Television being what it is, the president looked and sounded good, but the air seems to have gone out of his messianic balloon as voters focus more on facts and less on spin.
If promises mean anything -- and they don't to most politicians -- Mr. Romney hit the president where it hurts: on his failure to live up to most of his promises.
The president claimed his administration has "created" 5 million jobs. Mr. Romney countered that an equal number of jobs have been lost. He also noted correctly that government doesn't create jobs; the private sector does, and because of the uncertainty over the effects of Obamacare and whether tax cuts will be allowed to expire and new ones imposed, businesses are reluctant to hire people.
Mr. Romney mentioned the promises candidate Obama made in 2008. They included cutting the deficit in half (it has doubled on his watch) and reducing health insurance premiums (Mr. Romney claims they have gone up $2,500 per year). Mr. Romney said one in six Americans now lives in poverty, 47 million are on food stamps, economic growth is where it was when Mr. Obama took office and the president's "apology tour" has not made us safer.

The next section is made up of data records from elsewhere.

# Predictions of a model fitted to DFT for possibly hypothetical materials (not first-principles results)

- CsRbTiSe2S (space group C2/m): ML-r2SCAN+rVV10 shear modulus 7.7 GPa
- NiRh₂Sb₃ (space group P2₁/m): ML-PBEsol+SOC phonon-limited resistivity at 300 K 35.0 μΩ cm
- Ni2SeTe (space group P3m1): ML-HSE06 hybrid DFT predicted band gap 0.00 eV
- amorphous Y52Al48 oxide: ML-r2SCAN with HSE06's shift (remark: a learned potential made the glass; this method failed a lab check) predicted Tauc gap 5.62 eV
- amorphous Ti92Ge8 oxide: ML-r2SCAN meta-GGA (remark: a learned potential made the glass) static dielectric constant 28.4
- Cu₅O₄Rb₃ (space group P1̄), (021) surface: ML-r2SCAN meta-GGA ionization energy 2.74 eV
- a-Be₀.₆Sr₀.₄O on top of 4H-SiC: ML-r2SCAN with hybrid band edges (remark: a learned potential made the glass; this method failed a lab check) electron barrier 0.54 eV
- BeGeSb₂ (space group I4̄2d): ML-r2SCAN+rVV10 electron effective mass 0.29 electron masses
- OSr (space group Fm3̄m), migration of the Sr vacancy, ion charge: 2, path: the easiest: ML-HSE06 on a learned potential's paths migration barrier 1.72 eV
- β-In₀.₂₅Al₀.₇₅GaO₃/β-Al₀.₅In₀.₂₅Ga₁.₂₅O₃ interface (substrate: β-Al₁.₂₅In₀.₅Ga₀.₂₅O₃(2̄01)): an ML model of a dielectric-dependent hybrid+SOC (remark: this method failed a lab check) electron barrier from the first layer into the second -0.23 eV
- monolayer α-In2Se3 (octahedral In down) on PdBi2: ML-r2SCAN+rVV10 unrelaxed work of separation 0.49 J/m²
- amorphous 56TeO₂-44SnO₂ (mol%): ML-r2SCAN+rVV10 (remark: a learned potential made the glass) density 5.82 g/cm³
- BaCaMgTe₃ (space group Cmcm): ML-r2SCAN+rVV10 shear modulus 16.2 GPa
- Ba₄P₂S (space group I4̄2d), at a temperature of 300 K: ML-r2SCAN meta-GGA isotopically pure lattice thermal conductivity 1.16 W/(m K)
- As₂CeIO₈ (space group Cmmm): ML-r2SCAN meta-GGA plasma frequency 1.74 eV
- RbSc4InO4 (space group P2/m), (100) surface: ML-DFT (PBEsol) work function 2.11 eV
- Al₄O₉Pb₃ (space group P3): ML-r2SCAN meta-GGA (remark: without LO-TO splitting) highest zone-center phonon 898 cm⁻¹
- Cd₄MgO₅ (space group Cmc2₁): ML-r2SCAN meta-GGA (remark: without LO-TO splitting) highest zone-center phonon 555 cm⁻¹
- amorphous Ta41Si34La25 oxide: ML-r2SCAN meta-GGA (remark: a learned potential made the glass) predicted gap with tail states 4.00 eV
- B₇H₃₆P₇Si₆ (space group R3): ML-r2SCAN meta-GGA electronic permittivity by r2SCAN 2.56
- CuC₁₀N₂H₆I₄Cl₂ (space group P1̄): ML-r2SCAN+rVV10 hole mass 8.5 m_e
- BaZrSe2S (space group P4/mmm), (001) surface: ML-r2SCAN+rVV10 ionization energy 4.99 eV
- Ag₆MoS₈Sn (space group F4̄3m): ML-HSE06 hybrid DFT electronic permittivity 5.74
- Cl₆CrCsSr (space group P312): ML-r2SCAN+U+rVV10 predicted band gap 3.02 eV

The president tried to replay his class warfare script, asking the wealthy to "pay a little bit more" in taxes, but even if all their wealth were seized, it wouldn't run the government for long. Spending is the problem, and Mr. Romney missed an opportunity to focus on wasteful spending, as detailed in Republican Sen. Tom Coburn's new "Waste Book," which relays in agonizing detail the waste of taxpayer dollars.
The president, clearly worried about recent polls showing an erosion of support among women, brought up the Lilly Ledbetter Fair Pay Act, which guarantees, according to the White House, "that victims of pay discrimination can effectively challenge unequal pay." But even the White House is not immune to claims of dispensing unequal pay. According to a report published in April by the Washington Free Beacon, "the 2011 annual report on White House staff revealed that the median annual salary for female White House employees was 18 percent less than male employees -- $60,000 compared to $71,000." In 2008, Deroy Murdock of the Scripps Howard News Service determined from online Senate salary records posted by the watchdog group LegiStorm that Senator Obama paid female staffers in his office "... just 83 cents for every dollar" made by men.
The president said he called the attack on the U.S. consulate in Benghazi "acts of terror" in Rose Garden remarks "the day after the attack," which is true. However, Washington Post fact-checker Glenn Kessler wrote that the president did not say "terrorism" in those remarks and that "it took the administration days to concede that it was an 'act of terrorism'" unrelated to the "Innocence of Muslims" video that he, Secretary of State Hillary Clinton and U.N. Ambassador Susan Rice initially and repeatedly claimed incited the attackers.
After the debate, moderator Candy Crowley said on CNN, "(the administration) spent two weeks telling us this was about a tape and that there was this riot outside the Benghazi consulate, which there wasn't."
When voters are considering whether to "fire" a president, they want to know if the one they might hire is up to the job. The first two debates show Mr. Romney is up to the job. The final debate Monday is on foreign policy. It will give Mr. Romney an opportunity to close the sale with voters. The president's record on that subject is no better than his record on the economy.